- _Work instruction_
For the listing below, return the line containing "Within r²SCAN, delafossite", the line containing "Within PBEsol, Cd₆Se₅Te", and all lines in between, exactly as written and nothing else.

-*-*-

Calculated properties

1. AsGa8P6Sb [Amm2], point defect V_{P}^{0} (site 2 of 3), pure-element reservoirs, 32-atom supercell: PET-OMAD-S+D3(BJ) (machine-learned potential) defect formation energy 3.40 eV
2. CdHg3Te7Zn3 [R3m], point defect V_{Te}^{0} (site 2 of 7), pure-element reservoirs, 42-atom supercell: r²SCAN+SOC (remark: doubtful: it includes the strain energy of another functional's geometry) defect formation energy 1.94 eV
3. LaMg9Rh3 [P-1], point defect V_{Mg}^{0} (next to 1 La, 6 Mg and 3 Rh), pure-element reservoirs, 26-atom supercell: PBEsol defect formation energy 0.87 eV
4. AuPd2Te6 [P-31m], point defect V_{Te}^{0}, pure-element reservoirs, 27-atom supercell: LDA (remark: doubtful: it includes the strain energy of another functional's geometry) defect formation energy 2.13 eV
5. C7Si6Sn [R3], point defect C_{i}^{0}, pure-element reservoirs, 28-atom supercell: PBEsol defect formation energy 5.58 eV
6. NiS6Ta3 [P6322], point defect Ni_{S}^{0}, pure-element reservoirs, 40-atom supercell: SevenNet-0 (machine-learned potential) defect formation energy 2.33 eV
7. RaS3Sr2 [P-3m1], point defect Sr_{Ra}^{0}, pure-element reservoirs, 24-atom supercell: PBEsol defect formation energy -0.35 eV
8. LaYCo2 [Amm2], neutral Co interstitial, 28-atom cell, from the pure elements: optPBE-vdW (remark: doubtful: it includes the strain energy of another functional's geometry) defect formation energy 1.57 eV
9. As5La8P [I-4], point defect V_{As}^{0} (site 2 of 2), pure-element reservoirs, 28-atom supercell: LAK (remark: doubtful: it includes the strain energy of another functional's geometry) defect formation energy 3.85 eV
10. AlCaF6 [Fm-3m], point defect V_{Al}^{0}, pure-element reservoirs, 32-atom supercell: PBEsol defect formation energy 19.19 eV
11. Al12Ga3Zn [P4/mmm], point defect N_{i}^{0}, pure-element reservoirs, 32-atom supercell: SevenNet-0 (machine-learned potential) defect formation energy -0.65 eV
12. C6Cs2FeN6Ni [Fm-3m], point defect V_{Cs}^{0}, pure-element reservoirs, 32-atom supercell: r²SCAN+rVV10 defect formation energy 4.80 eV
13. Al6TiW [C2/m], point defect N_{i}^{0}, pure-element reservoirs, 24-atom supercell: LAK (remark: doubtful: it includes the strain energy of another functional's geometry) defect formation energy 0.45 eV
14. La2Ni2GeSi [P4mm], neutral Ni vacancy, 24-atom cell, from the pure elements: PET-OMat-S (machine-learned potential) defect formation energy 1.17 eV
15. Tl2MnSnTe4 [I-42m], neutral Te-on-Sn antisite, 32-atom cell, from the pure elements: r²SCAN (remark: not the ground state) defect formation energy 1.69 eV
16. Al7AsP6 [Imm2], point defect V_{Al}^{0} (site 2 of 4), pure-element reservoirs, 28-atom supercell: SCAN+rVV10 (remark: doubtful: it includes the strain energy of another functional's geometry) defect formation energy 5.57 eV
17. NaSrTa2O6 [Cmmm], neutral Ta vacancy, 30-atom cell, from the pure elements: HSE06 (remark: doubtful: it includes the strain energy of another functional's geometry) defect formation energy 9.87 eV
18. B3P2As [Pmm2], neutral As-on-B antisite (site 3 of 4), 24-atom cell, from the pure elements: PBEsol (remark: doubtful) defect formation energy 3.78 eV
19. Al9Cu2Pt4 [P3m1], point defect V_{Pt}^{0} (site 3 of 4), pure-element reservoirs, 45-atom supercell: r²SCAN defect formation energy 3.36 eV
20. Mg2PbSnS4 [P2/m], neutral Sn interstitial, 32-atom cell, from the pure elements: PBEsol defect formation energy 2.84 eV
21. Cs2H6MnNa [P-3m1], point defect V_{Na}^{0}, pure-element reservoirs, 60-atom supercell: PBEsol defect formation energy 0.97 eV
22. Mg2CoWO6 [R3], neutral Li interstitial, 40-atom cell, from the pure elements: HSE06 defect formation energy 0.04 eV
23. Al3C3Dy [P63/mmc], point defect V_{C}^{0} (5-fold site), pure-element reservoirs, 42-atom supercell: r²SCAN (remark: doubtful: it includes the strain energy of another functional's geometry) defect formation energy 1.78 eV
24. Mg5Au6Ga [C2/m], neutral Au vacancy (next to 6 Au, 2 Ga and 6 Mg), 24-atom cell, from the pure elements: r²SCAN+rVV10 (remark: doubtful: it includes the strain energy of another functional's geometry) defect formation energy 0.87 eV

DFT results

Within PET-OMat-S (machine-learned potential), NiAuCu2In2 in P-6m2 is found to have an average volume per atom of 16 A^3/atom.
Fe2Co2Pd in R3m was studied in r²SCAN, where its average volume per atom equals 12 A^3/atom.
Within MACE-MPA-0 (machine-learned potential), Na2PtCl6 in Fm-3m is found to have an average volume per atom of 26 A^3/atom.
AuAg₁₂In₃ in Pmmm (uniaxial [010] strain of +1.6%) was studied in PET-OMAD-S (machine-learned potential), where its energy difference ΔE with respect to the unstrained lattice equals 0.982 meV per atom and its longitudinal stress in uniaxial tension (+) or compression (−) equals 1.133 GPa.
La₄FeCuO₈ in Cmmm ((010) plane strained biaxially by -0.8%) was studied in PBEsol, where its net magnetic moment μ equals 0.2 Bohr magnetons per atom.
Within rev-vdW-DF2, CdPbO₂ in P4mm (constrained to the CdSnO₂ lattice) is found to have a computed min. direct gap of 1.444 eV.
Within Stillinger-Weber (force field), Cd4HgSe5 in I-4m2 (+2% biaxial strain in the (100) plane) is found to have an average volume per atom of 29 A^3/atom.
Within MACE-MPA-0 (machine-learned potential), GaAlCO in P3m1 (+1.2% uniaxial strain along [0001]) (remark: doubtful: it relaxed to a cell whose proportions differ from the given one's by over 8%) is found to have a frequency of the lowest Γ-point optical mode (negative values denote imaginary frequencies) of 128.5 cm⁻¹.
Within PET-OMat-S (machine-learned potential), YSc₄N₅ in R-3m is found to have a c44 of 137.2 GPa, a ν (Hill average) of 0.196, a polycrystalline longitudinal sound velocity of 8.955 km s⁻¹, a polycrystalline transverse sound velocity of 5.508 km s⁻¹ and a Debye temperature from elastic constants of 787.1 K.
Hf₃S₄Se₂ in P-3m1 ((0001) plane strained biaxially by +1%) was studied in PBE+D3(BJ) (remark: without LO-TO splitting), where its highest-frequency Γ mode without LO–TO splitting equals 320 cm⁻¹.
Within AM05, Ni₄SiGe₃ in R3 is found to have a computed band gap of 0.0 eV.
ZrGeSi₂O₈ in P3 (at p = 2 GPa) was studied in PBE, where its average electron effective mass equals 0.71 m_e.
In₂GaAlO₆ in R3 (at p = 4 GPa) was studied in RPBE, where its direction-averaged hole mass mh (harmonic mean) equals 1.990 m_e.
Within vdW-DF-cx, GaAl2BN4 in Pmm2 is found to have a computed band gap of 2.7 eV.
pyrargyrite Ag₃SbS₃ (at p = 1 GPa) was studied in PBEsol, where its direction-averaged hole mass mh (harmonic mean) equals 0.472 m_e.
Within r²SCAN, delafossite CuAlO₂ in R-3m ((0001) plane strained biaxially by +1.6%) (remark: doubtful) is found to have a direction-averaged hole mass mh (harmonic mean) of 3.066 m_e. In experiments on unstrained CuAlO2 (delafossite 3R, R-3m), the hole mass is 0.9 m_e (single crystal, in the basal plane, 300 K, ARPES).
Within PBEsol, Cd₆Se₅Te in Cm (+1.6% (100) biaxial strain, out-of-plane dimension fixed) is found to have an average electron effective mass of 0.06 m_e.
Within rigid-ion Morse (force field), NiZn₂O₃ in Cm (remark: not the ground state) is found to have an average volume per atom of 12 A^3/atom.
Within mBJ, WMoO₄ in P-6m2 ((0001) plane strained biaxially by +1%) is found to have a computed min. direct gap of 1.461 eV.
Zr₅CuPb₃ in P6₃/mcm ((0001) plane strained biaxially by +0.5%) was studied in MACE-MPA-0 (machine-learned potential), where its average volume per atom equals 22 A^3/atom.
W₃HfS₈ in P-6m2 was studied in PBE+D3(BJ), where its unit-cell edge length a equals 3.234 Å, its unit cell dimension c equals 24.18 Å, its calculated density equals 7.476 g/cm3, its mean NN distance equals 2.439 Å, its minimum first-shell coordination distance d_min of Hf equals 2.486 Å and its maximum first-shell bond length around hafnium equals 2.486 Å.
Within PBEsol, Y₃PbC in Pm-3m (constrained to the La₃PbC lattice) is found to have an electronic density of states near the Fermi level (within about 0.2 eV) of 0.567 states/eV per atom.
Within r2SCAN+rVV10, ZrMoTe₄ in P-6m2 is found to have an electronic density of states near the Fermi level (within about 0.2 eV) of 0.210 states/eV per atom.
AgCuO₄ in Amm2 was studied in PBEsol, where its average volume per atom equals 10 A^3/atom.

-*-*-

- _Task response_
Within r²SCAN, delafossite CuAlO₂ in R-3m ((0001) plane strained biaxially by +1.6%) (remark: doubtful) is found to have a direction-averaged hole mass mh (harmonic mean) of 3.066 m_e. In experiments on unstrained CuAlO2 (delafossite 3R, R-3m), the hole mass is 0.9 m_e (single crystal, in the basal plane, 300 K, ARPES).
Within PBEsol, Cd₆Se₅Te in Cm (+1.6% (100) biaxial strain, out-of-plane dimension fixed) is found to have an average electron effective mass of 0.06 m_e.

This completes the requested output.